Wednesday, April 6, 2016

Trees Falling Down

It snowed and it has been well below freezing. and this is entirely unreasonable. Not unexpected -- New England in April can be wildly unpredictable, but even so. The strong April sun is melting some of the snow, but whole areas on the lawn and in the woods are still covered.

From my desk under the kitchen window I see directly out to the back yard and up the hill to the road that passes behind our house. In April it's just a tangle of brown trunks and roadside electric wires, with the only greenery the garlic mustard spreading on the woodland floor. From a distance my eye caught this one trunk all askew.

It's right at the edge of the road. I went out and climbed the hill to investigate.

The trees along the road are all weed trees, and they are tangled up in bittersweet and poison ivy vines. I don't do anything to tend the road edge. This tree seems to have been broken off at the base and the only reason it's not lying on the ground is that it got caught in a snarl of vines on other trees.

I couldn't even see what had happened to the trunk. It was just uprooted.

Just a few feet away to the left, two other trees were uprooted and tilting over in the opposite direction.

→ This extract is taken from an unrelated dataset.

{"formula": "cubic Rb2TeCl6(100) covered by cubic KBr(100), lattice match 2", "xc": "ML-r²SCAN+rVV10 with HSE06 band edges", "band offset VBM(film) − VBM(substrate) [eV]": -0.7}
{"formula": "La6CoSn2S14", "sg": "P3, trigonal", "case": "sulfur self-interstitial (S_i), optimal growth conditions for forming the defect", "xc": "ML-r²SCAN with HSE06 band edges", "remark": "further charges may be stable", "formation energy with the Fermi level at midgap [eV]": 1.1}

Earlier this spring I found one of the trees I had planted years ago, a 'UConn' white pine, uprooted and lying on the ground with barely any root mass left. It was also at the top of the hill, near the road, but not right on the roadside edge.

I know trees fall down in the forest all the time. And this narrow strip of untended, vine-clogged, trashy trees along the road is hardly a healthy forest.

But what is causing so many trees to break off at the root flare and fall down all at once this year?